The interim report, from a task force established by the Republican chairmen of the House Armed Services Committee, Intelligence Committee and Defence Appropriations Sub-committee, found "widespread dissatisfaction" among Central Command intelligence analysts, who said superiors were doctoring their assessments of American efforts to defeat the ISIS terrorist group.
Central Command, known as Centcom, is the military headquarters in Tampa, Florida, that oversees US military operations across the Middle East and Central Asia.
"Intelligence products approved by senior Centcom leaders typically provided a more positive depiction of US antiterrorism efforts than was warranted by facts on the ground and were consistently more positive than analysis produced by other elements of the intelligence community," a news release about the report said.
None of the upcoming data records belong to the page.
First-principles data

r2SCAN predicts that monoclinic SnSi₅C₆ (C2) ((100) biaxial strain, ε = +1.6%) has a mean atomic volume of 11 Å3/atom.
PBEsol predicts that monoclinic CoV₂Se₄ (C2/m) (+2% [100] uniaxial strain) has a mean atomic volume of 16 Å3/atom.
r2SCAN gives cubic LiIrZn₂ (Fm-3m) a mean atomic volume of 13 Å3/atom.
Stillinger-Weber (force field) predicts that rhombohedral Hg₄CdSeTe₄ (R3m) has a mean atomic volume of 33 Å3/atom.
PBEsol gives paraelectric lithium niobate (R-3c) (P = 4.5 GPa) a mean atomic volume of 10 Å3/atom. As measured, LiNbO3 (R-3c) at ambient pressure has a volume of 10.29 Å³/atom (diffraction).
r2SCAN gives cubic rubidium hexafluorosilicate (+1% [001] uniaxial strain) a mean atomic volume of 17 Å3/atom.
PBEsol predicts that VWN2 (Imm2) has a mean atomic volume of 9 Å3/atom.
PBE predicts that tetragonal V₂AgO₄ (I4₁/amd) ((001)-layered antiferromagnetic order) has a mean atomic volume of 12 Å3/atom.
PBEsol predicts that monoclinic ordered Zr₀.₂₅Ti₀.₇₅Si (Pm) ((100) biaxial strain, ε = +1%) has a mean atomic volume of 15 Å3/atom.
GFN1-xTB (tight binding) predicts that trigonal ordered Sn₀.₂₅Si₀.₇₅ (P-3m1) has a mean atomic volume of 24 Å3/atom.
PET-OMAD-S+D3(BJ) (machine-learned potential) predicts that hexagonal GaBNP (P-6m2) has a mean atomic volume of 14 Å3/atom.
PBE gives FeSi-type RuSi (P213) a mean atomic volume of 13 Å3/atom.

DFT results

| Crystal | Symmetry | Method | Theoretical band gap [eV] |
|---|---|---|---|
| anti-PbCl2-type Cs2Se | - | HSE06 | 2.91 |
| monoclinic Bi3Se4Br | C2/m, #12 | HSE06 | 1.57 |
| Ba3Al3N5 | P-1 | G0W0 with spin-orbit coupling | 3.03 |
| rhombohedral K4BeAs2 | R-3m, #166 | HSE06+D3 | 1.78 |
Simulation summary

HSE gives a 2D form of Sn2HfF8 (space group C2/m) (1 ML) a calculated band gap of 5.9 eV.

HSE predicts that a (11-20) slab of Al4PAs3 (space group P3m1) (slab thickness = 9.9 Å) has a calculated band gap of 2.3 eV.

r2SCAN+D3(BJ) predicts that a sheet of 1T-HfTe2 (space group P-3m1) (1 layer) has a calculated band gap of 0.0 eV.

HSE predicts that Ba3Ca (space group P4/mmm) has a calculated band gap of 0.0 eV.

PBEsol+DMFT gives NiAsS (space group Pca21) a calculated band gap of 0.0 eV.

rev-vdW-DF2 predicts that a (110)-oriented film of MoRu3Si2 (~8 Å thick, indexed on the ordered crystal's axes, outermost Ru replaced by Pt) has a calculated band gap of 0.0 eV.

HSE predicts that a (010) slab of BaSr2FeO5 (space group Immm) (slab thickness = 8.8 Å) has a calculated band gap of 0.0 eV.

SCAN+rVV10 predicts that the (001) surface of BaCuBSe3 (space group C2/m) (21.2 Å film) has a calculated band gap of 1.2 eV.

HSE gives Zr4Au4Al3Ga (space group P-43m) a calculated band gap of 0.9 eV.

HSE predicts that a (11-20) slab of Sc4InSnC2 (space group P-6m2) (slab thickness = 5.0 Å) has a calculated band gap of 0.0 eV.

HSE predicts that Y2CdMgAs2O2 (space group P-4m2) has a calculated band gap of 1.7 eV.

HSE predicts that Zn4SiGe3O12 (space group Cm) has a calculated band gap of 4.7 eV.

GGA-PBEsol gives In3Al3GaP2As5 (space group Cm) a calculated band gap of 0.9 eV.

HSE gives a (11-20) slab of Nb2CSi (space group P63/mmc) (slab thickness = 8.0 Å) a calculated band gap of 0.0 eV.

HSE03 gives Mg6RhBi2 (space group P-62m) a calculated band gap of 0.0 eV.

HSE12 gives a (11-20) slab of Lu2O2Se (space group P-3m1) (slab thickness = 3.7 Å) a calculated band gap of 3.5 eV.

HISS gives a (100) slab of La4GaSb (space group C2/c) (slab thickness = 8.2 Å) a calculated band gap of 0.0 eV.

GGA-PBEsol gives Mn2Ni3Cu (space group P4/mmm) a calculated band gap of 0.0 eV.

LDA gives a (001) slab of Rb2Te5 (space group C2/m) (slab thickness = 15.3 Å) a calculated band gap of 0.3 eV.

GGA-PBEsol gives a (110) slab of Ti8C3N2 (space group C2/m) (slab thickness = 5.1 Å) a calculated band gap of 0.0 eV.

HSE predicts that a (100) slab of CaRh2GaGe (space group I4mm) (slab thickness = 8.3 Å) has a calculated band gap of 0.0 eV.

r²SCAN gives SrAl2S2Se2 (space group Cccm) a calculated band gap of 4.0 eV.

GGA-PBEsol gives a (101) film of Pt4Ag (about 10 Å thick ({531} on the underlying cubic axes)) a calculated band gap of 0.0 eV.

DSH gives BeZnS2 (space group Cm) a calculated band gap of 4.4 eV.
Calculated properties

Ca5GeSe6 in C2/m, no. 12 by r2SCAN+rVV10 -> shear modulus 36.8 GPa, Young's modulus (Y) 90.2 GPa, ν 0.23, volumetric mass density 4.09 g/cm^3, bulk modulus (K) 55.2 GPa, universal anisotropic index 0.60
PrMg3 in Fm-3m by r2SCAN -> shear modulus 29.7 GPa, Young's modulus (Y) 71.4 GPa, ν 0.20, volumetric mass density 3.46 g/cm^3, bulk modulus (K) 40.1 GPa, universal anisotropic index 0.91 [experimental value: density = 3.485 g/cm³ (Fe3Al type, single crystal)]
K2EuSiSe5 in P2_1/c, no. 14 by r2SCAN+rVV10 -> shear modulus 14.9 GPa, Young's modulus (Y) 38.1 GPa, ν 0.28, volumetric mass density 4.33 g/cm^3, bulk modulus (K) 28.8 GPa, universal anisotropic index 0.55 [experimental value: density = 4.236 g/cm³ (monoclinic, 171 K, calculated from X-ray cell)]
C12H14N2NiO4 in C2/c, no. 15 by r2SCAN+rVV10 -> shear modulus 9.7 GPa, Young's modulus (Y) 26.8 GPa, ν 0.38, volumetric mass density 1.67 g/cm^3, bulk modulus (K) 34.8 GPa, universal anisotropic index 3.6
First-principles data

Compound, Space group, System, Functional, Result
ordered BaSe0.5S0.5, R-3m, N substituting for S (NS), r2SCAN+rVV10 with HSE06 band edges, number of unpaired electrons in the +2 charge state 1; number of unpaired electrons in the +1 charge state 0.00; number of unpaired electrons in the 0 charge state 1; number of unpaired electrons in the -1 charge state 0.00
Cd2Ge2As3P, C2, Co substituting for Ge (CoGe), r2SCAN+rVV10 with HSE06 band edges, number of unpaired electrons in the +1 charge state 0.00; number of unpaired electrons in the 0 charge state 1; number of unpaired electrons in the -1 charge state 4; number of unpaired electrons in the -2 charge state 3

Crystal; Space group; System; Theory; Remark; Result
KCaScF6; No. 174; -; DFT-r2SCAN; -; "lowest zone-center optical phonon frequency (negative if imaginary) 81.82 cm⁻¹; mean electronic dielectric constant ε∞ 2.460; orientationally averaged refractive index in the long-wavelength limit 1.569; birefringence n∥ − n⊥ relative to the optic axis 0.034"
CaLaAgSe3; No. 11; -; DFT-PBEsol; -; "hole conductivity effective mass (directional harmonic mean) 0.550 m₀; VRH shear modulus G 27.98 GPa; Young's modulus E in the Hill approximation 70.77 GPa; VRH Poisson's ratio 0.265; longitudinal sound velocity vl (polycrystalline) 3.893 km/s"
plutonium trichloride; No. 176; under biaxial strain of +1.5% in the (0001) plane; DFT-r2SCAN; doubtful; "D(E) averaged from about 0.2 eV below to about 0.2 eV above EF 1.241 states/eV per atom; degree of spin polarisation around EF 100 %"
LaFe2SiP; No. 107; -; HISS; -; V/N 15 Å³ per atom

Simulation summary

According to AK13, CsAuZnTe2 (Cmme) has a ⟨ε_∞⟩ of 5.101 and a zero-frequency electronic refractive index (directional average) of 2.259.

At the r2SCAN meta-GGA level, rhombohedral K₂SrSnCl₆ (R3) shows an a of 7.666 angstrom and a c of 19.23 angstrom.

We ran DFT-r2SCAN on TiSi₅N₈ (space group P-6, no. 174) and found that its B_0 is 226 GPa. When RhCsTe₂ (space group R-3m, no. 166) is calculated with r2SCAN+rVV10, the B_0 is 48 GPa. We ran r2SCAN+rVV10 on GaLa₁₂Si₅ (space group Immm, no. 71) and found that its B_0 is 44 GPa. We ran r2SCAN+U on Ca2FeScO6 (space group P21/c) and found that its B_0 is 166 GPa. We ran DFT-PBEsol on W₂NbB (space group Cmcm, no. 63) and found that its B_0 is 304 GPa. When Ni3CuAl4 (space group Im-3m) is calculated with DFT-r2SCAN, the B_0 is 169 GPa. When LaWN3 (space group C2/c) is calculated with DFT (LDA), the B_0 is 96 GPa. We ran r2SCAN+rVV10 on ZnPdTi₆ (space group P4mm, no. 99) and found that its B_0 is 125 GPa.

Calculated properties

Crystal  Symmetry  Case  Method  Remark  ω_max(Γ) [cm^-1]  lab value
Sn2SSe3  C2/m  -  PET-MAD-S 1.6+D3(BJ) (machine-learned potential)  without LO-TO splitting  303  -
Cd2Be3S3Se2  R3m  -  r²SCAN  without LO-TO splitting  618  -
ScVB4  Immm  -  SevenNet-l3i5 (machine-learned potential)  without LO-TO splitting  879  -
NBrCl  P-1  biaxially strained by +2.4% in the (100) plane  HSE06+D3  without LO-TO splitting  2548  -
Zn5STe4  I-4  -  r²SCAN  without LO-TO splitting  281  -
SiGe  P3m1  -  HSE  without LO-TO splitting  422  Si0.5Ge0.5 (diamond-type random alloy, Fd-3m): highest zone-centre phonon = 490 cm⁻¹ (film, 300 K, Raman scattering)
cubic Laves phase NbCo2  -  -  GGA-PBEsol  without LO-TO splitting  367  -
Ca2Mg2Au4AlGa  C222  -  HSE  without LO-TO splitting  309  -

Computed values

Calculations on F on O's site next to a vacancy of Hf in monoclinic HfO2 (P21/c) with PBE0 (remark: the host may rearrange around F_O–v_Hf(0); the host may rearrange around v_Hf(-1)) yield an E_bind for (F_O-V_Hf)⁰ formed from F_O⁺¹ + V_Hf⁻¹ (> 0 is attractive) of 1.05 eV.
Calculations on the rock-salt SrS (210) surface (terminated by half a layer of SrS over SrS) with r2SCAN+rVV10 yield a theoretical surface electronic gap of 2.53 eV.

formula, space group, system, method, remark, result, experiment
potassium lanthanum hafnium oxide (KLaHf2O6), "Amm2, no. 38", -, r2SCAN meta-GGA, -, lattice constant a 8.237 Å; lattice constant b 5.768 Å; lattice constant c 5.782 Å; density 7.628 g/cm³; mean distance to the nearest neighbour 2.187 Å, -
TiO2-II, -, +0.8% [001] uniaxial strain, GFN1-xTB (tight binding), -, lowest optical phonon at the zone centre (negative if imaginary) 135.8 cm⁻¹, -
intermetallic Ni7AuIn4, "P-6m2, no. 187", at 12 GPa, GGA-PBE, -, density of states within about 0.4 eV of the Fermi level 0.621 states/eV per atom, -
ZrTiSi4, Amm2, +1% biaxial strain in the (001) plane, LAK, -, density of states within about 0.2 eV of the Fermi level 0.215 states/eV per atom, -
CdZnSe2, R3m, +2% biaxial strain in the (0001) plane, Stillinger-Weber (force field), -, lowest optical phonon at the zone centre (negative if imaginary) 71.67 cm⁻¹, -
vacancy-ordered double perovskite Cs2PtI6, -, -, GGA-PBE, -, mean electron mass 0.40 m_e, -
NiCu2Al3, P4/mmm, -, GGA-PBEsol, -, volume 12.5 Å³/atom, -
ordered W0.75Mo0.25Si2, "P2/m, no. 10", -, GGA-PBEsol, without LO-TO splitting, top optical phonon 446 cm-1, -
VW3CN3, "Cm, no. 8", -, GGA-PBEsol, -, density of states within about 0.2 eV of the Fermi level 0.422 states/eV per atom, -
molybdenum chromium oxide (MoCrO6), "Amm2, no. 38", -, optB88-vdW, -, mean electron mass 0.85 m_e, -
scandium gallium aluminum nitride (Sc2GaAlN4), "P3m1, no. 156", under biaxial strain of +0.8% in the (0001) plane, CHGNet 0.3.0 (machine-learned potential), -, volume 12.9 Å³/atom, -
intermetallic RhAl, "P3m1, no. 156", -, GGA-PBEsol, -, energy of formation -0.37 eV/atom, "RhAl (Pm-3m): formation enthalpy -212.7 kJ/mol, or -1.102 eV/atom (powder, direct synthesis calorimetry)"
Ge2Sb2S5, "P-3m1, no. 164", cell parameters taken from Ge2Ga2S5, DFT-LDA, doubtful, density of states within about 0.2 eV of the Fermi level 0.084 states/eV per atom, -
TaMo3Se8, P-6m2, -, PBE+D3(BJ), -, lattice constant a 3.317 Å; lattice constant c 25.35 Å; density 7.565 g/cm³; mean distance to the nearest neighbour 2.545 Å; shortest distance from Se to its first shell of neighbours 2.535 Å; longest distance from Se to its first shell of neighbours 2.574 Å, -
B1 TaC, -, -, AM05, without LO-TO splitting, top optical phonon 566 cm-1, -
manganese gold oxide (Mn2Au5O6), "P-31m, no. 162", -, r2SCAN meta-GGA, -, largest spin moment on one atom 3.800 μB, -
Calculations on AgPb(SeO$_3$)$_2$ (#15) with r2SCAN meta-GGA yield an average volume per atom of 16.4 Å³/atom. With r2SCAN+U, we obtain for Li$_5$VO$_4$ (#2) an average volume per atom of 8.2 Å³/atom. With r2SCAN meta-GGA, we obtain for YIr$_2$B (#180) an average volume per atom of 15.7 Å³/atom. Calculations on BaMnIrO$_6$ (#149) with r2SCAN+U yield an average volume per atom of 14.5 Å³/atom. Calculations on Y$_2$MgNi$_9$ (#160) with r2SCAN meta-GGA yield an average volume per atom of 13.6 Å³/atom. With r2SCAN meta-GGA, we obtain for AcMg$_2$Au (#63) an average volume per atom of 26.3 Å³/atom. Calculations on Ca$_2$NiIrO$_6$ (#12) with r2SCAN+U yield an average volume per atom of 11.4 Å³/atom. With r2SCAN meta-GGA, we obtain for Ru3Rh (P-6m2) an average volume per atom of 13.6 Å³/atom. Calculations on HoCrO4 (I41/a) with r2SCAN+U yield an average volume per atom of 11.5 Å³/atom. As measured, it has a volume of 11.74 Å³/atom (diffraction). With r2SCAN meta-GGA, we obtain for CuInV$_4$S$_8$ (#119) an average volume per atom of 18.4 Å³/atom. Calculations on SbCl$_4$F (#82) with r2SCAN+rVV10 yield an average volume per atom of 26.4 Å³/atom. With r2SCAN+U, we obtain for CaCo2O4 (Cmcm) an average volume per atom of 10.4 Å³/atom.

Simulation summary

formula & space group & system & experiment & theory & result \\
\hline
SrNi2Sn2 & I4/mmm & - & - & GGA-PBEsol & N(E) within ~0.2 eV of EF 0.652 states/eV per atom \\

"What happened at Centcom is unacceptable - our war fighters suffer when bad analysis is presented to senior policymakers," said Republican Representative Ken Calvert of California.
"The leadership failures at Centcom reach to the very top of the organisation."
The 10-page report detailed persistent problems in 2014 and 2015 in Central Command's description and analysis of American efforts to train Iraqi forces.
Although it offers no definitive evidence that senior Obama administration officials ordered the reports to be doctored, it describes analysts as feeling as though they were under pressure from Centcom leaders to present a more optimistic view of the threat posed by ISIS.
"Throughout the first half of 2015, many Central Command press releases, statements and congressional testimonies were significantly more positive than actual events," the report said.
"For example, a Centcom official stated publicly that a major military assault to take back Mosul could begin as early as April or May 2015." Mosul, Iraq's second-largest city, remains under the control of ISIS.
Republicans created the task force after learning that analysts had raised concerns that intelligence about the Middle East- based terrorist group was being manipulated. The report released on Thursday is to be followed up by more extensive findings as the investigation continues.
The investigation has repercussions beyond the question of whether the American-led bombing campaign in Iraq and Syria is succeeding. But last year's allegations called into question how much President Barack Obama could rely on Central Command for honest assessments of military operations in Iraq, Afghanistan, Libya and other crisis spots.
The critiques on ISIS intelligence mirror disputes of more than a decade ago, when a Centcom intelligence analyst, Mr Gregory Hooker, wrote a research paper saying that the administration of President George W. Bush, over many analysts' objections, advocated a small force in Iraq and spent little time thinking about what would follow the 2003 invasion. Mr Hooker also played a key part in the insurrection over ISIS intelligence.
Last year, officials said, Mr Hooker's team concluded that despite public statements to the contrary, air strikes against ISIS-held refineries had not significantly weakened the terrorist group's finances because it had built makeshift refineries to sell oil on the black market. But the finding was not distributed outside Central Command, the New York Times reported in September.